Busby decided to begin by cutting out junk foods and fast food. “I cut all that out,” he said. “Soda was another big part. I just drink water now.” He also quit smoking.
Page 2 of 2 - Now he eats no sugar and cooks on a George Foreman grill, reporting “it cuts out the fat.” He gave up pizza and beef, now eating grilled chicken and fish, along with “a lot more vegetables, like carrots and broccoli.” And he eats turkey burgers instead of hamburgers.
What was most difficult about his new lifestyle? “The beginning,” he said. “I had been eating the bad stuff all my life. ... I had to adjust. Now it’s second nature to eat healthy food.”
His first daily exercise was on a treadmill at his home. “I started walking slowly and it would take 30 minutes to walk a mile,” he said. “Then I just gradually picked up and now am running a mile in about 10 minutes.”
How did he stay motivated? “I saw the results and could breath better, and could do things physically I could not do before.” ... Busby did not set a goal, because “I didn’t think I would stick with it.”

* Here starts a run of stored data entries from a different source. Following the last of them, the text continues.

| Compound | Symmetry | Method | Result |
|---|---|---|---|
| In2Se3Zr | P21/m | the study of doping limits (r2SCAN+rVV10, against HSE06's band edges) | n-type doping limit below the conduction-band bottom -0.11 eV; p-type doping limit above the valence-band top -0.14 eV; lower doping limit -0.14 eV |
| MgGeAs2 | I-42d | the study of doping limits (r2SCAN, against HSE06's band edges) | n-type doping limit below the conduction-band bottom 0.09 eV; p-type doping limit above the valence-band top 0.14 eV |
| Ga2GeSe | I-42d | the study of doping limits (r2SCAN, against HSE06's band edges) | n-type doping limit below the conduction-band bottom 0.15 eV; p-type doping limit above the valence-band top 0.14 eV |
| Ruddlesden-Popper Ba2O4Zr | I4/mmm | the study of doping limits (r2SCAN, against HSE06's band edges) | n-type doping limit below the conduction-band bottom -0.45 eV; p-type doping limit above the valence-band top 0.86 eV; lower doping limit -0.45 eV |
| pyrochlore O7Tb2Zr2 | - | the study of doping limits (r2SCAN, against HSE06's band edges) | n-type doping limit below the conduction-band bottom 0.71 eV |
| Ba2N2Zn | I4/mmm | the study of doping limits (r2SCAN, against HSE06's band edges) | n-type doping limit below the conduction-band bottom -0.73 eV; p-type doping limit above the valence-band top 0.94 eV |
| ordered ZrI1.5Cl1.5 | Amm2 | the study of doping limits (r2SCAN+rVV10, against HSE06's band edges) | n-type doping limit below the conduction-band bottom 0.285 eV |
| Nd2Hf2O7 | Fd-3m | the study of doping limits (r2SCAN, against HSE06's band edges) | n-type doping limit below the conduction-band bottom 0.61 eV; p-type doping limit above the valence-band top 1.24 eV |
| As2Ca3Pd | Pnma | the study of doping limits (r2SCAN+rVV10, against HSE06's band edges) | n-type doping limit below the conduction-band bottom -0.28 eV; p-type doping limit above the valence-band top -0.89 eV; lower doping limit -0.89 eV |
| KCuO2 | Cmcm | the study of doping limits (r2SCAN, against HSE06's band edges) | n-type doping limit below the conduction-band bottom -1.01 eV; p-type doping limit above the valence-band top 1.17 eV |
| O10Sn3Ti2 | Cmm2 | the study of doping limits (r2SCAN, against HSE06's band edges) | n-type doping limit below the conduction-band bottom -0.13 eV; p-type doping limit above the valence-band top 1.43 eV |
| perovskite GaO3Y | - | the study of doping limits (r2SCAN, against HSE06's band edges) | n-type doping limit below the conduction-band bottom 1.23 eV; p-type doping limit above the valence-band top 1.15 eV |
| Cu2S2SiTe2Zn | Fmm2 | the study of doping limits (r2SCAN+rVV10, against HSE06's band edges) | n-type doping limit below the conduction-band bottom 0.85 eV; p-type doping limit above the valence-band top -0.39 eV; lower doping limit -0.39 eV |
| O11Te4Y2 | C2/c | the study of doping limits (r2SCAN, against HSE06's band edges) | n-type doping limit below the conduction-band bottom 1.65 eV; p-type doping limit above the valence-band top 1.27 eV |
| ClISn | Pnma | the study of doping limits (r2SCAN+rVV10, against HSE06's band edges) | n-type doping limit below the conduction-band bottom 1.196 eV; p-type doping limit above the valence-band top 0.42 eV |
| P2S6Sn | R3 | the study of doping limits (r2SCAN+rVV10, against HSE06's band edges) | n-type doping limit below the conduction-band bottom -0.34 eV |
| As3Mg2PSi2 | C2 | the study of doping limits (r2SCAN, against HSE06's band edges) | n-type doping limit below the conduction-band bottom -0.05 eV; p-type doping limit above the valence-band top 0.12 eV; higher doping limit 0.12 eV |
| La2O2Te | I4/mmm | the study of doping limits (r2SCAN, against HSE06's band edges) | n-type doping limit below the conduction-band bottom -0.74 eV; p-type doping limit above the valence-band top -0.29 eV; lower doping limit -0.74 eV |
| ordered GeSe0.75S0.25 | Pmn21 | the study of doping limits (r2SCAN, against HSE06's band edges) | n-type doping limit below the conduction-band bottom 0.93 eV; p-type doping limit above the valence-band top -0.23 eV; lower doping limit -0.23 eV |
| anhydrite (calcium sulphate) | Cmcm | the study of doping limits (r2SCAN, against HSE06's band edges) | n-type doping limit below the conduction-band bottom 2.52 eV; p-type doping limit above the valence-band top 0.48 eV |
| Mg2P2Zn | P3m1 | the study of doping limits (r2SCAN, against HSE06's band edges) | n-type doping limit below the conduction-band bottom 0.35 eV; p-type doping limit above the valence-band top -0.04 eV; higher doping limit 0.35 eV |
| orthorhombic La2O5Ti | - | the study of doping limits (r2SCAN, against HSE06's band edges) | n-type doping limit below the conduction-band bottom 0.25 eV; p-type doping limit above the valence-band top 1.72 eV |
| MgB12C2 | Imma | the study of doping limits (r2SCAN+rVV10, against HSE06's band edges) | n-type doping limit below the conduction-band bottom 0.53 eV; p-type doping limit above the valence-band top -0.01 eV |
| Ca5O6Sr | C2/m | the study of doping limits (r2SCAN, against HSE06's band edges) | n-type doping limit below the conduction-band bottom 0.03 eV; p-type doping limit above the valence-band top 0.06 eV |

He was surprised at how fast he lost weight. After changing his diet in October, he said, “At Thanksgiving, I was at 301, so that was about 30 pounds. At New Year’s Eve, I was at 260.” In April he was down to 200 pounds.
When he joined the YMCA, a friend who works there showed him the machines. “At first I would dread going out there,” Busby said. “Now I am excited when I go. I look forward to it and feel great afterward.
“I make up my own workout routine,” he said. “I do a lot of weights. At first it was all cardio, but now I just focus on building muscle.
“I am fully healthy and in the best shape in my life,” Busby said. “I can run and don’t get winded. I love the way I am now. It’s much better to be in good physical health.”
He hopes that by sharing his experience, he can inspire others. For anyone attempting to change their lifestyle, his advice is that “moderation is the key. You just got to cut out some of the bad stuff. If I can do it with the lifestyle I had, anybody can. I was as lazy as they come.
“I just want to help people, tell them it is possible,” Busby said. “I just want to tell people it can be done. I would encourage anybody that starts to please stick with it. It will be worth it.”
Do not expect overnight results, he said. “That’s not going to happen, but if you stick with your diet and workouts, you will get results.”